_PROBLEM REQUIREMENTS_.
Once you have reviewed the listing below, restate it word for word.

_GIVEN DATA_.
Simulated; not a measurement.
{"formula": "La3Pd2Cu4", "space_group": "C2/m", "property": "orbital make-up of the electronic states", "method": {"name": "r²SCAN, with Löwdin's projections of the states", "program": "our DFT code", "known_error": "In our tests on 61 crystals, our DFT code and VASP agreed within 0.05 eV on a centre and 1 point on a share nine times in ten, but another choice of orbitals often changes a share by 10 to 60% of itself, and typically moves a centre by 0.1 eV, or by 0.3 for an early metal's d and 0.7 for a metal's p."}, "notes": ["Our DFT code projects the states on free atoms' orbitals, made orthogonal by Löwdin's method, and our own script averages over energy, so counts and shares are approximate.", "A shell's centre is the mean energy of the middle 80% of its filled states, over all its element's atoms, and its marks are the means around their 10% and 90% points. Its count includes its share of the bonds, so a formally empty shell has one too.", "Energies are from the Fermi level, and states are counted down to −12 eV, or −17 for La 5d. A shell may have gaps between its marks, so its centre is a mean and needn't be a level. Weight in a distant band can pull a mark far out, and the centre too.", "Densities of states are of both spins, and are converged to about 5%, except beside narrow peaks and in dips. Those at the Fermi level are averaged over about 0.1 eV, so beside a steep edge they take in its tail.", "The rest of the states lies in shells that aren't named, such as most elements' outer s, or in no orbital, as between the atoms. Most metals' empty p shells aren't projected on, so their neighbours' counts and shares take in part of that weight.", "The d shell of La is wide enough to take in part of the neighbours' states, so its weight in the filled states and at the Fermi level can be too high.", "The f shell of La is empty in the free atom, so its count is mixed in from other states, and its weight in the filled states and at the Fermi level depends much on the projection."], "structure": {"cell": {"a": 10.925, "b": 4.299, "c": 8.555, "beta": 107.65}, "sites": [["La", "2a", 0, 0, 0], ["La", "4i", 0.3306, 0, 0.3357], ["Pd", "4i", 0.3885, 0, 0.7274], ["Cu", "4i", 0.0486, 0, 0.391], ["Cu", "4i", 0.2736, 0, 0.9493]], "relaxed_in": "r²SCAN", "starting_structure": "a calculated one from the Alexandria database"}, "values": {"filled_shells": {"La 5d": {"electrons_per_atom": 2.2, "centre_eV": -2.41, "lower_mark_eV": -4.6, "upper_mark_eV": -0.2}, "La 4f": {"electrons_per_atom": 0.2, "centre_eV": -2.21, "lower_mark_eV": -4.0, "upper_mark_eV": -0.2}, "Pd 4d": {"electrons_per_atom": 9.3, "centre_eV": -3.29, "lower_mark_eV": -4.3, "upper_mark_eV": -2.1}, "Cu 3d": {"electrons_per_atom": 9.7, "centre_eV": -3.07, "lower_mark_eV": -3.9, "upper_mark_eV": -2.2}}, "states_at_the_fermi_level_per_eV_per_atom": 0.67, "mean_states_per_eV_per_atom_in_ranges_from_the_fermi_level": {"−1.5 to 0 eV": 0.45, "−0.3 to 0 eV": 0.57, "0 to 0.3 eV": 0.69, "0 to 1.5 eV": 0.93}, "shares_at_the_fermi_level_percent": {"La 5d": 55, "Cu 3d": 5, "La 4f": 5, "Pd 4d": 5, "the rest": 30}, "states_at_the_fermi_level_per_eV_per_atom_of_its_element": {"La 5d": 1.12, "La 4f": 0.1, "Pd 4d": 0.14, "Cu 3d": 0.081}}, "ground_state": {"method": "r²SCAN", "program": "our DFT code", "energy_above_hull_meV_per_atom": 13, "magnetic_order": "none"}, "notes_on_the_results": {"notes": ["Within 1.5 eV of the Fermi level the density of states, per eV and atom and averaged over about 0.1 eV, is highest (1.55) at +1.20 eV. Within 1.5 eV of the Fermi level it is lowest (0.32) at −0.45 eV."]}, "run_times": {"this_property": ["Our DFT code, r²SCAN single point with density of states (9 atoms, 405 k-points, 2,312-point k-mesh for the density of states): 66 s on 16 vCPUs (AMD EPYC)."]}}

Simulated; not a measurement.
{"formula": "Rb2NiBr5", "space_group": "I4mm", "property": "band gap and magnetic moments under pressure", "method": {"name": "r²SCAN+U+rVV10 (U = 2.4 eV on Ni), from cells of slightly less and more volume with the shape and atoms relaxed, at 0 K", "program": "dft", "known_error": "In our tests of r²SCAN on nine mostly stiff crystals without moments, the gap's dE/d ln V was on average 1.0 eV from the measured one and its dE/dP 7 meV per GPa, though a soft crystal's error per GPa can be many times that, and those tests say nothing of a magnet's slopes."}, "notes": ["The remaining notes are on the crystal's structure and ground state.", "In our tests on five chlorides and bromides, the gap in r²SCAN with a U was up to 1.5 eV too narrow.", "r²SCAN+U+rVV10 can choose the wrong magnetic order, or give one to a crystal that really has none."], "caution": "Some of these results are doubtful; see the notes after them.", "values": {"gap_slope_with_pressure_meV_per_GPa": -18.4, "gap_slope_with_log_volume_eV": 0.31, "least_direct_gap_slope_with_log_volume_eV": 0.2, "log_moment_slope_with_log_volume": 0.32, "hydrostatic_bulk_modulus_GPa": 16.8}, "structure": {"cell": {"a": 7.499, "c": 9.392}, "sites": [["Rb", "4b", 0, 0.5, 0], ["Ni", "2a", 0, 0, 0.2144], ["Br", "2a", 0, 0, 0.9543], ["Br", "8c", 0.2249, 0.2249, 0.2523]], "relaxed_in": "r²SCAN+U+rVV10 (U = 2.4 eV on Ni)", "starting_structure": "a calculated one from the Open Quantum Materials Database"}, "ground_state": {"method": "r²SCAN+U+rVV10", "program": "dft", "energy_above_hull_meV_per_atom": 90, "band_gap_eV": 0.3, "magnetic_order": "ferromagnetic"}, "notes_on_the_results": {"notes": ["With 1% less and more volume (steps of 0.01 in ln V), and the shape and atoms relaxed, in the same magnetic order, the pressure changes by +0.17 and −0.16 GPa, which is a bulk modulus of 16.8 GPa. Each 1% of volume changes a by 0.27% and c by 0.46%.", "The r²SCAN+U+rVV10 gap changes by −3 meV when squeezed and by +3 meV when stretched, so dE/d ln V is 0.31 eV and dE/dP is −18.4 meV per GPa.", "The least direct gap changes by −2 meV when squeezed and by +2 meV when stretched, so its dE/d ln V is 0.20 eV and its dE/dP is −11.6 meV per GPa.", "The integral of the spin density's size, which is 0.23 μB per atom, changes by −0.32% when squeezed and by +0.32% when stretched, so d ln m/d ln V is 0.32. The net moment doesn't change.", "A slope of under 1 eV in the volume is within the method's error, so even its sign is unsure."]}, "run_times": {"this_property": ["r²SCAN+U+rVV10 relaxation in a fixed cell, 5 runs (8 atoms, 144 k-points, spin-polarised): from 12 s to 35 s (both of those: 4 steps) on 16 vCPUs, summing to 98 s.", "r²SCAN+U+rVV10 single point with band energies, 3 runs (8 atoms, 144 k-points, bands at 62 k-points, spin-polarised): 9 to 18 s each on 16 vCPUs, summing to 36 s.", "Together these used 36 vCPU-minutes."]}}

_THE ANSWER_.
Simulated; not a measurement.
{"formula": "La3Pd2Cu4", "space_group": "C2/m", "property": "orbital make-up of the electronic states", "method": {"name": "r²SCAN, with Löwdin's projections of the states", "program": "our DFT code", "known_error": "In our tests on 61 crystals, our DFT code and VASP agreed within 0.05 eV on a centre and 1 point on a share nine times in ten, but another choice of orbitals often changes a share by 10 to 60% of itself, and typically moves a centre by 0.1 eV, or by 0.3 for an early metal's d and 0.7 for a metal's p."}, "notes": ["Our DFT code projects the states on free atoms' orbitals, made orthogonal by Löwdin's method, and our own script averages over energy, so counts and shares are approximate.", "A shell's centre is the mean energy of the middle 80% of its filled states, over all its element's atoms, and its marks are the means around their 10% and 90% points. Its count includes its share of the bonds, so a formally empty shell has one too.", "Energies are from the Fermi level, and states are counted down to −12 eV, or −17 for La 5d. A shell may have gaps between its marks, so its centre is a mean and needn't be a level. Weight in a distant band can pull a mark far out, and the centre too.", "Densities of states are of both spins, and are converged to about 5%, except beside narrow peaks and in dips. Those at the Fermi level are averaged over about 0.1 eV, so beside a steep edge they take in its tail.", "The rest of the states lies in shells that aren't named, such as most elements' outer s, or in no orbital, as between the atoms. Most metals' empty p shells aren't projected on, so their neighbours' counts and shares take in part of that weight.", "The d shell of La is wide enough to take in part of the neighbours' states, so its weight in the filled states and at the Fermi level can be too high.", "The f shell of La is empty in the free atom, so its count is mixed in from other states, and its weight in the filled states and at the Fermi level depends much on the projection."], "structure": {"cell": {"a": 10.925, "b": 4.299, "c": 8.555, "beta": 107.65}, "sites": [["La", "2a", 0, 0, 0], ["La", "4i", 0.3306, 0, 0.3357], ["Pd", "4i", 0.3885, 0, 0.7274], ["Cu", "4i", 0.0486, 0, 0.391], ["Cu", "4i", 0.2736, 0, 0.9493]], "relaxed_in": "r²SCAN", "starting_structure": "a calculated one from the Alexandria database"}, "values": {"filled_shells": {"La 5d": {"electrons_per_atom": 2.2, "centre_eV": -2.41, "lower_mark_eV": -4.6, "upper_mark_eV": -0.2}, "La 4f": {"electrons_per_atom": 0.2, "centre_eV": -2.21, "lower_mark_eV": -4.0, "upper_mark_eV": -0.2}, "Pd 4d": {"electrons_per_atom": 9.3, "centre_eV": -3.29, "lower_mark_eV": -4.3, "upper_mark_eV": -2.1}, "Cu 3d": {"electrons_per_atom": 9.7, "centre_eV": -3.07, "lower_mark_eV": -3.9, "upper_mark_eV": -2.2}}, "states_at_the_fermi_level_per_eV_per_atom": 0.67, "mean_states_per_eV_per_atom_in_ranges_from_the_fermi_level": {"−1.5 to 0 eV": 0.45, "−0.3 to 0 eV": 0.57, "0 to 0.3 eV": 0.69, "0 to 1.5 eV": 0.93}, "shares_at_the_fermi_level_percent": {"La 5d": 55, "Cu 3d": 5, "La 4f": 5, "Pd 4d": 5, "the rest": 30}, "states_at_the_fermi_level_per_eV_per_atom_of_its_element": {"La 5d": 1.12, "La 4f": 0.1, "Pd 4d": 0.14, "Cu 3d": 0.081}}, "ground_state": {"method": "r²SCAN", "program": "our DFT code", "energy_above_hull_meV_per_atom": 13, "magnetic_order": "none"}, "notes_on_the_results": {"notes": ["Within 1.5 eV of the Fermi level the density of states, per eV and atom and averaged over about 0.1 eV, is highest (1.55) at +1.20 eV. Within 1.5 eV of the Fermi level it is lowest (0.32) at −0.45 eV."]}, "run_times": {"this_property": ["Our DFT code, r²SCAN single point with density of states (9 atoms, 405 k-points, 2,312-point k-mesh for the density of states): 66 s on 16 vCPUs (AMD EPYC)."]}}

Simulated; not a measurement.
{"formula": "Rb2NiBr5", "space_group": "I4mm", "property": "band gap and magnetic moments under pressure", "method": {"name": "r²SCAN+U+rVV10 (U = 2.4 eV on Ni), from cells of slightly less and more volume with the shape and atoms relaxed, at 0 K", "program": "dft", "known_error": "In our tests of r²SCAN on nine mostly stiff crystals without moments, the gap's dE/d ln V was on average 1.0 eV from the measured one and its dE/dP 7 meV per GPa, though a soft crystal's error per GPa can be many times that, and those tests say nothing of a magnet's slopes."}, "notes": ["The remaining notes are on the crystal's structure and ground state.", "In our tests on five chlorides and bromides, the gap in r²SCAN with a U was up to 1.5 eV too narrow.", "r²SCAN+U+rVV10 can choose the wrong magnetic order, or give one to a crystal that really has none."], "caution": "Some of these results are doubtful; see the notes after them.", "values": {"gap_slope_with_pressure_meV_per_GPa": -18.4, "gap_slope_with_log_volume_eV": 0.31, "least_direct_gap_slope_with_log_volume_eV": 0.2, "log_moment_slope_with_log_volume": 0.32, "hydrostatic_bulk_modulus_GPa": 16.8}, "structure": {"cell": {"a": 7.499, "c": 9.392}, "sites": [["Rb", "4b", 0, 0.5, 0], ["Ni", "2a", 0, 0, 0.2144], ["Br", "2a", 0, 0, 0.9543], ["Br", "8c", 0.2249, 0.2249, 0.2523]], "relaxed_in": "r²SCAN+U+rVV10 (U = 2.4 eV on Ni)", "starting_structure": "a calculated one from the Open Quantum Materials Database"}, "ground_state": {"method": "r²SCAN+U+rVV10", "program": "dft", "energy_above_hull_meV_per_atom": 90, "band_gap_eV": 0.3, "magnetic_order": "ferromagnetic"}, "notes_on_the_results": {"notes": ["With 1% less and more volume (steps of 0.01 in ln V), and the shape and atoms relaxed, in the same magnetic order, the pressure changes by +0.17 and −0.16 GPa, which is a bulk modulus of 16.8 GPa. Each 1% of volume changes a by 0.27% and c by 0.46%.", "The r²SCAN+U+rVV10 gap changes by −3 meV when squeezed and by +3 meV when stretched, so dE/d ln V is 0.31 eV and dE/dP is −18.4 meV per GPa.", "The least direct gap changes by −2 meV when squeezed and by +2 meV when stretched, so its dE/d ln V is 0.20 eV and its dE/dP is −11.6 meV per GPa.", "The integral of the spin density's size, which is 0.23 μB per atom, changes by −0.32% when squeezed and by +0.32% when stretched, so d ln m/d ln V is 0.32. The net moment doesn't change.", "A slope of under 1 eV in the volume is within the method's error, so even its sign is unsure."]}, "run_times": {"this_property": ["r²SCAN+U+rVV10 relaxation in a fixed cell, 5 runs (8 atoms, 144 k-points, spin-polarised): from 12 s to 35 s (both of those: 4 steps) on 16 vCPUs, summing to 98 s.", "r²SCAN+U+rVV10 single point with band energies, 3 runs (8 atoms, 144 k-points, bands at 62 k-points, spin-polarised): 9 to 18 s each on 16 vCPUs, summing to 36 s.", "Together these used 36 vCPU-minutes."]}}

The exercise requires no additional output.